11.19.2007

Monks: Total Tools

So my friend recently spoke to a monk on the street.

Uh-oh.

I think monks are really cool and all, but only on a theoretical level. You have to wonder what actually drives one to the ascetic life of a monk (and I mean hardcore robe-donning type). It's clearly not a mainstream human being that does this, and i know a whole lot of non-mainstream folk who don't become monks either. Monks have to have a special mix of love for bald heads and an affinity for strict dogma, which basically makes them Neo-Nazis.

I know there's a monk in every monastery who will make me feel like a complete assmunch for assuming he's an Aryan Abbot (instead of a totally enlightened Patrick Stewart), but i just had to come out and say it. Yes, I think monks are theoretically awesome and really cool in some situations, but too many people say that they'd just looooooove to be a monk. Guys, it's probably pretty boring at times. And your head i likely to get cold. And the clothes look like they itch. Who actually chooses that lifestyle?

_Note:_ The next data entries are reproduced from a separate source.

Calculated properties

Calculations on Ti2Ni3Si4 (Cmce) with DFT (r2SCAN) yield a ΔEf of -0.71 eV per atom.

With DFT (r2SCAN), we obtain for RhPt2 (Cmcm) a ΔEf of -0.02 eV per atom.

With DFT (r2SCAN), we obtain for UZrS3 (Pnma) a 6d-projected local density of states at the Fermi level per eV per uranium atom of 0.17, a 5f-projected local density of states at the Fermi level per eV per uranium atom of 0.88, a 4d-projected local density of states at the Fermi level per eV per zirconium atom of 0.61 and a 3p-projected local density of states at the Fermi level per eV per sulfur atom of 0.045.

Calculations on Ag3SiCl2F6 (C2/m) with DFT (r2SCAN) yield a plasma energy of 1.10 eV, an RMS Fermi velocity of 1.56 ×10⁵ m/s, a ρ0λ product of 67.8 ×10⁻¹⁶ Ω m², a minimum unscreened plasma frequency of 0.73 eV, a largest principal plasma frequency of 1.48 eV and a ρλ product along the best axis of 40.2 ×10⁻¹⁶ Ω m².

Calculations on RbBaPuCl6 (P-31c) with hybrid DFT (HSE06) yield a calculated Eg^dir of 3.70 eV.

Calculations on Ti5Au2C3 (R-3m) with DFT (r2SCAN) yield a ρλ along the worst axis of 19.8 ×10⁻¹⁶ Ω m².

Calculations on Rb2AsP2 (Fmmm) with r2SCAN+rVV10 yield an occupation n_3p per P atom of 3.8 and a DOS-weighted average of E − E_VBM over occupied P 3p states of -3.37 eV.

Calculations on KPtPaS3 (Cmcm) with DFT (r2SCAN) yield an energy spacing of the two uppermost valence bands of 0.00 eV.

Calculations on Sr5Pt2In (I4/mcm) with DFT (r2SCAN) yield a L* value of 78, a CIELAB a* of -2, a b* of 4 and a chroma in the CIE L*a*b* colour space of 4.

With DFT (r2SCAN), we obtain for Ca2Pd15Ag2 (R-3m) a ρλ along the worst axis of 16.1 ×10⁻¹⁶ Ω m².

With r2SCAN+rVV10 shifted to the HSE06 gap, we obtain for Sb2XeF14 (P-1) an energy at which direct absorption first reaches 1 per micrometre of 4.53 eV, a calculated absorption onset energy minus bandgap of 0.08 eV, an energy at which direct absorption first reaches 10 per micrometre of 5.83 eV, a direct optical absorption coefficient α at λ = 589 nm of 0.00 per μm and a limiting efficiency of a 0.5-micrometre-thick solar cell based on the direct absorption spectrum of 0.0 %.

With DFT (r2SCAN), we obtain for Ca3SiN3H (C2/c) a hole effective mass mh* at 34° to the [10−1] axis of 2.9 m_0, a hole effective mass mh* at 21° to the [101] axis of 8.2 m_0 and a hole effective mass along the b axis of 10 m_0.

With r2SCAN+U, we obtain for CaNi2RuO6 (R3) an occupation n_3d per Ni atom of 8.1, a DOS-weighted average of E − E_VBM over occupied Ni 3d states of -3.24 eV, an occupation n_4d per Ru atom of 5.5, a DOS-weighted average of E − E_VBM over occupied Ru 4d states of -4.08 eV, an occupation n_2p per O atom of 5.0 and a DOS-weighted average of E − E_VBM over occupied O 2p states of -3.15 eV.

With DFT (r2SCAN), we obtain for CaPtAgGa2 (P4/nmm) a reflectance at 450 nm of 63 %, a reflectance at 550 nm of 70 %, a reflectance at 633 nm of 70 % and a reflectance at 650 nm of 70 %.

With r2SCAN shifted to the HSE06 gap, we obtain for Ba3TiNb4O15 (Pc) a refractive index at 589 nm at 39° to the c axis of 2.22, a nb(589 nm) of 2.25 and an index of refraction at 39° to the a-axis for a wavelength of 589 nm of 2.26. In experiments on Ba3TiNb4O15 (P4bm), the refractive index is 2.332 (at 589.3 nm, in the basal plane, 298 K).

Calculations on Pa4OsRh3 (Pmm2) with DFT (r2SCAN) yield a mean Bader effective charge QB of Pa of 1.45 e, a mean Bader effective charge QB of Os of -1.58 e and a mean Bader effective charge QB of Rh of -1.41 e.

With DFT (r2SCAN), we obtain for Sc2CoPdGa4 (Amm2) a log-log slope of magnetic moment versus volume of 3.90 and a K of 113 GPa.

Calculations on Dy4O4Se3 (Amm2) with DFT (r2SCAN) yield a conduction-band density-of-states effective mass of 0.76 m_0, an effective DOS Nc (T = 300 K) of 1.7e+19 cm⁻³, a splitting between the lowest and second-lowest conduction bands of 1.38 eV, a hole effective mass of 0.64 m_0, a density of states effective mass of holes of 0.92 m_0 and a Nv at room temperature of 2.2e+19 cm⁻³.

With DFT (r2SCAN), we obtain for Ti4Ga2CN (P-3m1) a ΔEf of -1.09 eV per atom.

With r2SCAN+rVV10 shifted to the HSE06 gap, we obtain for C11H14ClNO2 (P2_1) an energy at which direct absorption first reaches 1 per micrometre of 5.23 eV, a calculated absorption onset energy minus bandgap of 0.13 eV, an energy at which direct absorption first reaches 10 per micrometre of 5.23 eV, a direct optical absorption coefficient α at λ = 589 nm of 0.00 per μm and a limiting efficiency of a 0.5-micrometre-thick solar cell based on the direct absorption spectrum of 0.0 %.

Calculations on HfTaSi (I4/mmm) with DFT (r2SCAN) yield a ΔEf of -0.70 eV per atom.

With DFT (r2SCAN), we obtain for TiMnRuSi (F-43m) a mean Bader effective charge QB of Ti of 1.34 e, a mean Bader effective charge QB of Mn of -0.03 e, a mean Bader effective charge QB of Ru of -1.19 e and a mean Bader effective charge QB of Si of -0.12 e.

With r2SCAN+rVV10, we obtain for NaTlPu2Cl8 (P2/m) an electron effective mass along the b axis of 32 m_0.

With r2SCAN+rVV10, we obtain for Sr6PoSe5 (C2/m) a Sr–Se nearest-neighbor distance of 3.06 Å and a Sr–Po nearest-neighbor distance of 3.28 Å.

And I don't know if i'd want a monk as a friend. Yeah, you'd get the chance to say "My friend THE MONK" but for every person who thought it was cool, you'd get another person thinking that you're just full of shit. (See, I used to be able to say, "My boyfriend is an actual Ninja." Most of my time was either spent explaining how that was true or just being sorta embarrassed.)

Hanging out with a monk might not be as enlightening as it may seem. I sense that i'd feel really guilty and stupid while they'd be using mystic mantras to steer ghostly swoops around my corporal body with their divine aura. Everyday conversations would just plain blow.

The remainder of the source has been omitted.